China has survived the global contagion of 2008. That is no surprise to anyone. As it was written in 2007, "Today’s China, Communist though it may be, is playing the U.S. game. They have even modified their ideals to match the capitalist system." This discussion is about how the world comes to this point in history. 

Cliff Potts
September 27, 2014



When Worlds Collide

 In the days of the Nixon White House, in the attempt to unravel the Watergate scandal, a phrase emerged as a national idiom: “Follow the money!” It means that to find who is involved in some activity one needs only to find out who paid what to whom. This detective work has successfully led to more than one conviction.
Even before Watergate, tracking the accounting trail led, eventually, to the only crime ever hung on the notorious Alphonse Gabriel Capone (or Al "Scarface" Capone, as he was better known). His conviction? Tax evasion!  The one time crime lord and reprehensible boss of Chicago’s underbelly went down hard because he did not give Uncle Sam a cut of his illegal action. Had Capone paid his taxes, when prohibition was finally repealed, the self described Used Furniture Dealer, the kingpin of the Chicago Outfit, would probably not have spent a day in Federal Prison. He died in prison on January 25, 1947 of complications due to third-stage neurosyphilis.[1]
Another maxim is equally valid: “Watch what they do.” When dealing with political situations where oral deception and rhetorical slight of hand are so common that it is assumed and overlooked, this axiom is even more important. When watching China and the European Union  (or any country, for that matter), the rhetoric is far less important than the actions.
There has been discussion on the left that the globalization is a fancy word for Pax Americana Imperialism. For the sake of argument, within the discussion in this section, let us assume that the accusation has some validity. It will provide a platform from which to build a framework for events in the world today.
Empires are arrogant entities. Not only do they develop the colonies at the expense of the homeland, but they export to the colony the cultural distinction of the Mother Country. Further, they reward the colonies which best exemplify the culture of the Imperial Center. This is how Paul’s home city of Tarsus became a free Roman city before Paul was born. This is how much of the New World was given the fullness of the Hispanic heritage and culture from Spain. This is how Great Britain influenced the globe. Not discounting Dutch and French imperialism, for the past 400 years the Anglo-Saxon blood line has held the world in its grasp.
The domination of the British Empire was inherited by the United States following World War One when the United Kingdom, suffering from cultural fatigue, abdicated the Super Power position. The United States, as the only Western nation to survive virtually unscathed from World War Two, initially stood in opposition to Communism. Recently, according to critics and proponents alike, the United States has worked with great diligence to spread it form of democratic capitalism around the globe. Those who have bought into this economic expression (i.e.
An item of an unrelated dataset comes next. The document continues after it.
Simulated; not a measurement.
{"series": "Thermal ALD on Mo(110) with O2", "what_changes": "the metal's precursor", "about": "These values are gathered from the members' own records, and the series may have further members that aren't given here. A pair of members is compared in the methods that have both. The methods disagree on it if two put it in opposite orders, each by more than any stated margin, and it's otherwise too close to tell if one is within that margin. Signs are counted likewise. A percentage is null where the mean size is within the margin. Agreement between methods doesn't show that they're right.", "quantities": [{"quantity": "the lowest temperature at which the film grows, limited or not, in K", "methods_and_checks": ["Our own mean-field simulations of thermal ALD on one face of the film, every 25 °C from 50 to 650 °C, with rate constants from plane-wave DFT: rev-vdW-DF2's structures and vibrations, and each functional's single points. Doses are 10 Pa of the precursor for 2 s and 100 Pa of each co-reactant for 10 s. optB88-vdW is close kin to rev-vdW-DF2, and RPBE has no dispersion, which can give a molecule a false barrier to landing. The model has only the film's own surface and buries free carbon only where a quantity says so, so it can miss the decomposition that ends a real window. It assumes that by-products never return, so that an uphill cycle can run, that a dose of Si or B limits itself, and that just one layer of a compound film can react in a cycle, and mixes freely. It also assumes that H and a co-reactant's own species don't crowd the precursor's, though in DFT's layers they do. Many windows rest on that, so a note gives rev-vdW-DF2's value with shared crowding where it differs. Each cycle has its own list of steps, whose choice can change a carbon-bearing precursor's growth hundreds of times, and decide whether there is any. A full layer can jam, since a step's products need their whole size in it, which can give a false lack of growth. Growth can be very sensitive to those sizes: making one residue 7% smaller cut one cycle's a hundredfold, and giving fragments that differ only in H their own sizes, in place of one, moved some onsets by over 200 K, in several functionals alike. Growth counts as the film's where it's near its composition, the precursor doesn't go on depositing with its residues, and no one foreign solid stays favoured, with over one atom a nm² of its foreign elements on the face, through all the doses (in unlimited growth, the precursor's). One usually is after some dose, so a real film may be impure. All four functionals put every checked deposition from a halide, a carbonyl or RuO4 too far uphill, by about half of its enthalpy's mean size, so a lack of growth, or etching, may be false even where they agree. This model missed our pass mark against published processes (70% of each outcome right, and temperatures within 50 K, better than guessing their median and 75% in order). So did an earlier version, whose cases guided its changes. It ran at its own doses, on flat faces, and is fitted to no case, but wasn't built blind to any. Growth counted, self-limited or not, at any temperature that the paper tried, unless one foreign solid stayed favoured. The figures are rev-vdW-DF2's. Its new cases are too few for a pass. Of 6 processes that grew the metal, it grew it in 3, but all of those are just old cases with one more dose. In 6 that grew an oxide or a nitride, it grew no metal, but nothing else either. For 7 precursors, its temperatures of decomposition were a mean 226 K from the published ones (43% of the absolute temperature; +162 K with its sign), or 123 K (24%; +37 K) if their carbon can become graphite, against 85 K for guessing their median. Many of the published ones are only upper bounds, and one is disputed. On the old cases, which are no test of the changes, it grew the metal in 19 of the 24 that did (RPBE in 4, and rev-vdW-DF2 in 1 if every adsorbate crowds every other), and wrongly in 3 of the 11 that didn't. It was off by 78 K (16%; +58 K) in 18 lowest reported temperatures of growth, against 47 K for guessing, and by 267 K (50%; +255 K) in 8 of decomposition, or 126 K (24%; +37 K) with graphite, against 86 K. Temperatures outside 50 to 650 °C count as those ends, and without graphite 9 of the 15 precursors didn't decompose below 650 °C. Most of the processes that grew the metal burn the ligands of Ru, Rh or Ir, and none confirms the model's growth from a chloride, or of a silicide or an aluminide."], "members": [{"member": "Mo((CH3)3CN)2(N(CH3)2)2", "note": "None up to 923 K in RPBE. With shared crowding, none. At 550 °C rev-vdW-DF2 favours solid MoO2 after O2, by 1.39 eV an atom. The model keeps such atoms on top, for another dose to remove, so a real film may be less pure, or that solid. The precursor's carbon has no sink in the model's main runs, so any that stays shuts the face, and limits the growth by assumption. A lack of deposition by the precursor alone, or a window's upper end, is therefore no sign that it's stable. In the other limit, if its carbon can also become graphite with no barrier, which may be too easy, the precursor alone first goes on depositing at 550 °C in rev-vdW-DF2. Only bare C atoms and chains become graphite, so any other fragments can jam the face, and delay that by over 100 K. Near or below the simulated amounts of O*, DFT's layers rebuild the face or react, so their saturation is unsure,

Russia, China, Vietnam, India, and the greater part of the European Union) are reaping the rewards for aligning with the U.S. economics. The Islamic world, which is violently resisting the presence of U.S. occupation forces, is suffering from that resistance.
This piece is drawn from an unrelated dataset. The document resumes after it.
value. They share the structures and the model of the water, whose errors aren't in that spread.", "in_another_continuum": {"ωB97M-V in C-PCM": 13.1}}], "free_energy's_parts_kJ_per_mol": {"ωB97M-V energy in a vacuum": -93.0, "ωB97M-V SMD solvation": 18.3, "B3LYP-D4 nuclear motion, with spin and symmetry": 8.1, "total with no outer waters": -66.6, "ωB97M-V change to the model with outer waters": 26.5, "total with 12 outer waters": -40.1}, "species": [{"species": "[Co(NH₃)₂(H₂O)₄]³⁺", "spin": "singlet", "spins_tried": ["singlet", "quintet"], "coordination_number": 6, "shape": "octahedral", "opposite_each_other": ["H₂O and H₂O", "H₂O and NH₃", "H₂O and NH₃"], "bonds_to_the_centre": [{"donor": "NH₃", "B3LYP-D4_lengths_Å": [1.919, 1.921], "ωB97M-V_bond_orders": [0.52, 0.52]}, {"donor": "H₂O", "B3LYP-D4_lengths_Å": [1.928, 1.929, 1.964, 1.967], "ωB97M-V_bond_orders": [0.34, 0.34, 0.28, 0.28]}], "ωB97M-V_charges_e": {"Co": 1.44, "NH₃, on average": 0.36, "H₂O, on average": 0.21}, "most_positive_proton": {"on": "O", "ωB97M-V_charge_e": 0.457, "B3LYP-D4_bond_length_Å": 0.976}, "ωB97M-V_levels_eV": {"highest filled": -12.877, "lowest empty": -1.021}, "ωB97M-V_dipole_D": 3.41, "ωB97M-V_SMD_solvation_energy_kJ_per_mol": -1977.1, "CCSD_T1_diagnostic": 0.0271, "B3LYP-D4_zero_point_energy_kJ_per_mol": 490.5, "symmetry_number": 2, "searched": {"relaxations by the learned potential": 1056, "constitutions ranked by DFT": 26, "forms that DFT began to relax": 36}, "other_forms": [{"form": "[Co(NH₃)₂(H₂O)₄]³⁺", "spin": "singlet", "shape": "octahedral", "donors": {"NH₃": 2, "H₂O": 4}, "free_energy_above_it_with_no_outer_waters_kJ_per_mol": {"ωB97M-V": -4.7, "PBE0-D3(BJ)": -4.7, "r²SCAN-D4": -4.6, "LC-ωPBE-D3(BJ)": -4.8}}], "its_clusters_with_outer_waters": [{"hydrogen_bonds_given_to_the_outer_waters": 12, "hydrogen_bonds_taken_from_them": 2, "ωB97M-V_charge_on_them_e": 0.78, "B3LYP-D4_bonds_to_the_centre_Å": {"NH₃": [1.932, 1.938], "H₂O": [1.925, 1.93, 1.965, 1.965]}, "ωB97M-V_chemical_potential_less_that_with_no_outer_waters_kJ_per_mol": -75.8}]}, {"species": "NH₃", "spin": "singlet", "most_positive_proton": {"on": "N", "ωB97M-V_charge_e": 0.304, "B3LYP-D4_bond_length_Å": 1.023}, "ωB97M-V_most_negative_donor's_charge_e": -0.91, "ωB97M-V_levels_eV": {"highest filled": -10.225, "lowest empty": 1.528}, "ωB97M-V_dipole_D": 2.06, "ωB97M-V_SMD_solvation_energy_kJ_per_mol": -13.8, "CCSD_T1_diagnostic": 0.0081, "B3LYP-D4_zero_point_energy_kJ_per_mol": 88.7, "symmetry_number": 3, "searched": {"relaxations by the learned potential": 88, "constitutions ranked by DFT": 1, "forms that DFT began to relax": 1}, "its_clusters_with_outer_waters": [{"hydrogen_bonds_given_to_the_outer_waters": 0, "hydrogen_bonds_taken_from_them": 1, "ωB97M-V_charge_on_them_e": -0.11, "ωB97M-V_chemical_potential_less_that_with_no_outer_waters_kJ_per_mol": 13.4}, {"hydrogen_bonds_given_to_the_outer_waters": 0, "hydrogen_bonds_taken_from_them": 1, "ωB97M-V_charge_on_them_e": -0.12, "ωB97M-V_chemical_potential_less_that_with_no_outer_waters_kJ_per_mol": 7.4}, {"hydrogen_bonds_given_to_the_outer_waters": 1, "hydrogen_bonds_taken_from_them": 1, "ωB97M-V_charge_on_them_e": -0.1, "ωB97M-V_chemical_potential_less_that_with_no_outer_waters_kJ_per_mol": 12.0}]}, {"species": "[Co(NH₃)₃(H₂O)₃]³⁺", "spin": "singlet", "spins_tried": ["singlet", "quintet"], "coordination_number": 6, "shape": "octahedral", "opposite_each_other": ["H₂O and NH₃", "H₂O and NH₃", "H₂O and NH₃"], "bonds_to_the_centre": [{"donor": "NH₃", "B3LYP-D4_lengths_Å": [1.924, 1.925, 1.926], "ωB97M-V_bond_orders": [0.5, 0.5, 0.5]}, {"donor": "H₂O", "B3LYP-D4_lengths_Å": [1.973, 1.974, 1.975], "ωB97M-V_bond_orders": [0.27, 0.27, 0.27]}], "ωB97M-V_charges_e": {"Co": 1.39, "NH₃, on average": 0.35, "H₂O, on average": 0.19}, "most_positive_proton": {"on": "O", "ωB97M-V_charge_e": 0.451, "B3LYP-D4_bond_length_Å": 0.974}, "ωB97M-V_levels_eV": {"highest filled": -12.778, "lowest empty": -0.597}, "ωB97M-V_dipole_D": 1.31, "ωB97M-V_SMD_solvation_energy_kJ_per_mol": -1941.8, "CCSD_T1_diagnostic": 0.0281, "B3LYP-D4_zero_point_energy_kJ_per_mol": 522.8, "symmetry_number": 3, "searched": {"relaxations by the learned potential": 1056, "constitutions ranked by DFT": 27, "forms that DFT began to relax": 37}, "other_forms": [{"form": "[Co(NH₃)₃(H₂O)₃]³⁺", "spin": "singlet", "shape": "octahedral", "donors": {"NH₃": 3, "H₂O": 3}, "free_energy_above_it_with_no_outer_waters_kJ_per_mol": {"ωB97M-V": 5.9, "PBE0-D3(BJ)": 5.8, "r²SCAN-D4": 5.4, "LC-ωPBE-D3(BJ)": 6.0}}], "B3LYP-D4_harmonic_wavenumbers_cm⁻¹": "40 68 83 102 124 174 209 227 239 263 275 286 294 303 327 398 405 436 516 518 529 559 596 651 765 789 804 809 825 830 860 869 892 1319 1325 1347 1574 1575 1577 1585 1589 1591 1625 1632 1636 3425 3426 3430 3533 3533 3534 3537 3539 3540 3708 3710 3712 3775 3777 3779", "B3LYP-D4_atoms_Å": "Co 0.000 0.000 0.000; N -0.540 0.752 1.687; H -1.380 1.331 1.580; H -0.745 0.050 2.406; H 0.208 1.354 2.048; N -1.531 -1.168 0.005; H -1.742 -1.565 0.927; H -1.399 -1.957 -0.638; H -2.360 -0.651 -0.306; N 1.053 -1.337 0.900; H 0.547 -1.835 1.640; H 1.886 -0.923 1.332; H 1.371 -2.035 0.220; O 0.596 -0.754 -1.725; O -1.090 1.349 -0.941; O 1.559 1.212 0.005; H -0.095 -0.949 -2.385; H 1.243 -0.190 -2.187; H -0.952 2.278 -0.679; H -0.974 1.331 -1.908; H 2.397 0.826 -0.307; H 1.433 2.021 -0.523", "its_clusters_with_outer_waters": [{"hydrogen_bonds_given_to_the_outer_waters": 10, "hydrogen_bonds_taken_from_them": 1, "ωB97M-V_charge_on_them_e": 0.64, "B3LYP-D4_bonds_to_the_centre_Å": {"NH₃": [1.934, 1.935, 1.94], "H₂O": [1.958, 1.961, 1.972]}, "ωB97M-V_chemical_potential_less_that_with_no_outer_waters_kJ_per_mol": -47.4}], "the_first_cluster's_B3LYP-D4_atoms_Å": "Co 0.000 0.000 0.000; N -0.414 0.538 1.818; H -1.236 1.150 1.861; H -0.576 -0.278 2.426; H 0.368 1.068 2.211; N -1.184 -1.520 0.180; H -1.135 -1.924 1.128; H -0.974 -2.261 -0.494; H -2.150 -1.226 0.017; N 1.480 -1.073 0.631; H 1.509 -1.195 1.646; H 2.369 -0.646 0.356; H 1.451 -2.016 0.209; O 0.487 -0.568 -1.810; O -1.505 1.032 -0.747; O 1.184 1.551 -0.196; H -0.256 -0.919 -2.376; H 0.929 0.152 -2.325; H -1.889 1.689 -0.099; H -1.225 1.588 -1.531; H 1.916 1.627 0.488; H 0.713 2.427 -0.193; O -0.766 2.670 -2.725; H 0.095 2.337 -3.066; H -1.335 2.820 -3.495; O -3.561 -0.252 -2.201; H -2.969 0.238 -1.591; H -4.171 -0.741 -1.628; O -0.697 -2.165 3.013; H -0.081 -2.921 2.836; H -1.395 -2.523 3.581; O -2.231 2.862 1.034; H -1.564 3.485 0.666; H -3.091 3.297 0.931; O -1.496 -1.660 -3.216; H -2.330 -1.207 -2.920; H -1.476 -1.592 -4.183; O 4.824 -0.315 0.702; H 4.750 -0.511 -0.246; H 4.699 -1.172 1.139; O 1.701 1.534 -3.019; H 2.095 1.843 -2.183; H 2.417 1.511 -3.672; O 1.313 -3.822 -0.375; H 2.052 -4.279 -0.803; H 0.535 -3.940 -0.976; O 0.966 -4.212 2.327; H 1.114 -4.121 1.355; H 1.850 -4.164 2.723; O -0.863 -4.040 -1.996; H -1.158 -3.236 -2.487; H -1.671 -4.440 -1.639; O 3.165 1.719 1.525; H 3.776 0.980 1.282; H 2.897 1.538 2.439; O -0.128 3.923 -0.363; H -0.394 3.762 -1.297; H 0.386 4.745 -0.362"}], "notes_on_the_results": {"doubts": ["[Co(NH₃)₃(H₂O)₃]³⁺: The calculation of another of its forms failed, and that one could be lower."]}, "run_times": ["a search by a learned potential (OrbMol-v2, with a cheap continuum), with single points by B3LYP-D4 in C-PCM water in PySCF, 8 runs (3 to 25 atoms): 18 to 383 s each on 8 vCPUs (AMD EPYC, Intel Xeon).", "relaxation of the likeliest forms by B3LYP-D4 in C-PCM water, in PySCF, 10 runs (21 to 25 atoms): 280 to 2,624 s each on 8 vCPUs (AMD EPYC, Intel Xeon).", "a search by a learned potential (OrbMol-v2, with a cheap continuum), with single points and forces by B3LYP-D4 in C-PCM water in PySCF, 4 runs (21 to 25 atoms): 245 to 508 s each on 8 vCPUs (AMD EPYC, Intel Xeon).", "a search by a learned potential (OrbMol-v2, with a cheap continuum and a closed-shell stand-in for the centre), with single points and forces by B3LYP-D4 in C-PCM water in PySCF, 2 runs (21 to 22 atoms): 400 to 436 s each on 8 vCPUs (AMD EPYC).", "relaxation of the likeliest forms by B3LYP-D4 in C-PCM water, in PySCF, 2 runs (3 to 4 atoms): 17 to 23 s each on 4 vCPUs (AMD EPYC).", "vibrations by B3LYP-D4 in C-PCM water, in PySCF, 2 runs (3 to 4 atoms): 5 to 7 s each on 4 vCPUs (AMD EPYC).", "def2-TZVPD single points in PySCF, in four functionals in SMD water, and in ωB97M-V also in C-PCM and a vacuum, 17 runs (3 to 24 atoms): 11 to 894 s each on 4 vCPUs (AMD EPYC, Intel Xeon).", "vibrations by B3LYP-D4 in C-PCM water, in PySCF, 4 runs (21 to 22 atoms): 290 to 437 s each on 16 vCPUs (AMD EPYC).", "a search of outer waters by a learned potential (OrbMol-v2, with a cheap continuum), 7 runs (40 to 58 atoms): 514 to 1,259 s each on 32 vCPUs (AMD EPYC).", "relaxation with outer waters by B3LYP-D4 in C-PCM water, in PySCF, 7 runs (40 to 58 atoms): 252 to 1,591 s each on 16 vCPUs (AMD EPYC, Intel Xeon).", "def2-TZVPD single points in PySCF, in three functionals in SMD water, 4 runs (57 to 58 atoms): 1,265 to 1,730 s each on 16 vCPUs (AMD EPYC, Intel Xeon).", "vibrations with outer waters by B3LYP-D4 in C-PCM water, in PySCF, 7 runs (40 to 58 atoms): 763 to 3,020 s each on 32 vCPUs (AMD EPYC, Intel Xeon).", "def2-TZVPD single points in PySCF, in three functionals in SMD water, 3 runs (40 atoms): 663 to 699 s each on 8 vCPUs (AMD EPYC)."]}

To compare the Democratic Republic of the United States of America to any previous empire may seem distasteful. That is because the average citizen of the United States does not understand what has been inherited. We can refer to the U.S. as a Super Power, we can call her a Global Leader, but at the opening of the 21st Century, the United States is an Imperial force. It is well past time for the citizens of the U.S. to accept what has been formed and act responsibly.
The U.S. has softened the hard edges with the adoption of the 13th Amendment to the Constitution of the United States in 1865, the 14th Amendment in 1866, and the 15th Amendment in 1870. It further softened its hard political edges in 1920 with the passage of the 19th Amendment allowing woman to vote in national elections, eradicating the Poll Taxes in 1964 under the 24th Amendment, and the passage of the Civil Rights Act of 1964.
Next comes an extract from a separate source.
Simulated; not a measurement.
{"material": "amorphous Si₀.₈Sc₀.₂O₁.₉ on 4H-SiC", "family": "amorphous insulators on GaN and silicon carbide", "design": {"channel": "4H-SiC", "host": "Si", "guest": "Sc", "share": 0.2, "nitrogen": 0}, "what": "one periodic stack of amorphous Si₀.₈Sc₀.₂O₁.₉ and 4H-SiC(0001), with two interfaces", "formula": "Sc8C120H24O88Si152", "method": "Quenched from the melt with the learned potential PET-MAD, and partly relaxed in r²SCAN with the channel's inner planes held. The barriers use this stack's line-up, HSE06 edges for the channel, and dielectric-dependent PBE0 edges for the vibrating glass. The channel is two mirrored halves, whose backs are capped with hydrogen and face each other across a gap.", "check_against_measurements": {"summary": "Barriers for holes were compared with 18 photoemission values from three groups, mostly of simple oxides on GaN. A change of insulator within one group's values was 0.63 eV off, against 1.03 eV for predicting no change, but among the metal oxides alone it was hardly better than predicting no change. Barriers for electrons failed the same check (1.6 eV off, no better than no change), and oxynitrides, the interface's own dipole and the other properties are unchecked.", "properties": {"barrier for holes": {"bar": "missed, with an error in a change of 0.63 eV, where 0.5 was allowed and predicting no change gives 1.03", "least_change_taken_as_resolved": "0.65 eV"}}, "failed": {"barrier for electrons": "an error in a change of 1.63 eV, against a bar of 0.50 and 1.60 for predicting no change"}}, "known_limit": "Against 12 measured cases on GaN and SiC, ten of this method's conduction edges were within about 0.8 eV, as often high as low. MgO's was about 3 eV too low, and that of an oxide 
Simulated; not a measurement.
{"formula": "Rb3Y2ZrS6", "space_group": "C2/m", "property": "orbital make-up of the electronic states", "method": {"name": "r²SCAN+rVV10, with Löwdin's projections of the states", "program": "our DFT code", "known_error": "In our tests on 61 crystals, our DFT code and VASP agreed within 0.05 eV on a centre and 1 point on a share nine times in ten, but another choice of orbitals often changes a share by 10 to 60% of itself, and typically moves a centre by 0.1 eV, or by 0.3 for an early metal's d and 0.7 for a metal's p."}, "notes": ["Our DFT code projects the states on free atoms' orbitals, made orthogonal by Löwdin's method, and our own script averages over energy, so counts and shares are approximate.", "A shell's centre is the mean energy of the middle 80% of its filled states, over all its element's atoms, and its marks are the means around their 10% and 90% points. Its count includes its share of the bonds, so a formally empty shell has one too.", "Energies are from the Fermi level, and states are counted down to −17 eV. A shell may have gaps between its marks, so its centre is a mean and needn't be a level. Weight in a distant band can pull a mark far out, and the centre too.", "Densities of states are of both spins, and are converged to about 5%, except beside narrow peaks and in dips. Those at the Fermi level are averaged over about 0.1 eV, so beside a steep edge they take in its tail.", "The empty d shell of Rb isn't projected on, though those of Ca, Sr and Ba are. So the other atoms' figures take in part of that weight, and can read up to about a fifth higher than they would beside one of those three.", "The rest of the states lies in shells that aren't named, such as most elements' outer s, or in no orbital, as between the atoms. Most metals' empty p shells aren't projected on, so their neighbours' counts and shares take in part of that weight.", "The d shell of Y is wide enough to take in part of the neighbours' states, so its weight in the filled states and at the Fermi level can be too high.", "These states are calculated without spin–orbit coupling, which would split Rb 4p."], "values": {"filled_shells": {"Rb 4p": {"electrons_per_atom": 6.0, "centre_eV": -12.79, "lower_mark_eV": -13.5, "upper_mark_eV": -12.5}, "Y 4d": {"electrons_per_atom": 1.8, "centre_eV": null, "lower_mark_eV": null, "upper_mark_eV": -2.1}, "Zr 4d": {"electrons_per_atom": 2.6, "centre_eV": null, "lower_mark_eV": null, "upper_mark_eV": -0.4}, "S 3p": {"electrons_per_atom": 4.9, "centre_eV": -4.23, "lower_mark_eV": -5.4, "upper_mark_eV": -3.2}}, "states_at_the_fermi_level_per_eV_per_atom": 0.39, "mean_states_per_eV_per_atom_in_ranges_from_the_fermi_level": {"−1.5 to 0 eV": 0.056, "−0.3 to 0 eV": 0.25, "0 to 0.3 eV": 0.51, "0 to 1.5 eV": 0.44}, "shares_at_the_fermi_level_percent": {"Zr 4d": 46, "Y 4d": 29, "S 3p": 11, "the rest": 13}, "states_at_the_fermi_level_per_eV_per_atom_of_its_element": {"Y 4d": 0.68, "Zr 4d": 2.13, "S 3p": 0.087}}, "structure": {"cell": {"a": 6.83, "b": 11.835, "c": 7.961, "beta": 106.66}, "sites": [["Rb", "2a", 0, 0, 0], ["Rb", "4g", 0, 0.33, 0], ["Y", "4h", 0, 0.1662, 0.5], ["Zr", "2d", 0, 0.5, 0.5], ["S", "4i", 0.2448, 0, 0.6948], ["S", "8j", 0.2242, 0.34, 0.6931]], "relaxed_in": "r²SCAN+rVV10", "starting_structure": "a calculated one from the Alexandria database"}, "ground_state": {"method": "r²SCAN+rVV10", "program": "our DFT code", "energy_above_hull_meV_per_atom": 39, "magnetic_order": "none"}, "notes_on_the_results": {"notes": ["Part of Y 4d lies far down, among the s bands, which pull its lower mark down to −13.7 eV, and can pull its centre too, which comes out at −5.32 eV, so neither is given as a value.", "Part of Zr 4d lies far down, among the s bands, which pull its lower mark down to −10.4 eV, and can pull its centre too, which comes out at −4.52 eV, so neither is given as a value.", "Within 1.5 eV of the Fermi level the density of states, per eV and atom and averaged over about 0.1 eV, is highest (0.99) at +1.45 eV. Unaveraged, it is under 0.002, as in a gap or a very light band, from about −2.63 to −0.43 eV.", "The remaining notes are on the crystal's structure and ground state.", "The ground state's Fermi level lies about 0.4 eV above a gap of about 2.2 eV, with 1 electron between them for every 12 atoms."]}, "run_times": {"this_property": ["Our DFT code, r²SCAN+rVV10 single point with density of states (12 atoms, 180 k-points, 1,296-point k-mesh for the density of states): 61 s on 16 vCPUs (Intel Xeon)."]}}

Of the Asian countries, the only one who seems to be attempting to export their culture is Japan. From the 1960s through the 1980s, Japan experienced phenomenal economic (10% in the 1960s, 5% in the 1970s, and 4% in the 1980s) growth to the point that it was addressing the U.S. on equal terms.[2] One of the best works to illustrate this point is the Japanese best seller The Japan That Can Say No.
This work detailed how Japan was culturally and economically independent of the United States. It set the tone for much of the rhetoric of the late 1980s until the “Peace Dividend” recession under George H.W. Bush slowed the U.S. buying spree in Japan and subsequently burst the Japanese housing bubble.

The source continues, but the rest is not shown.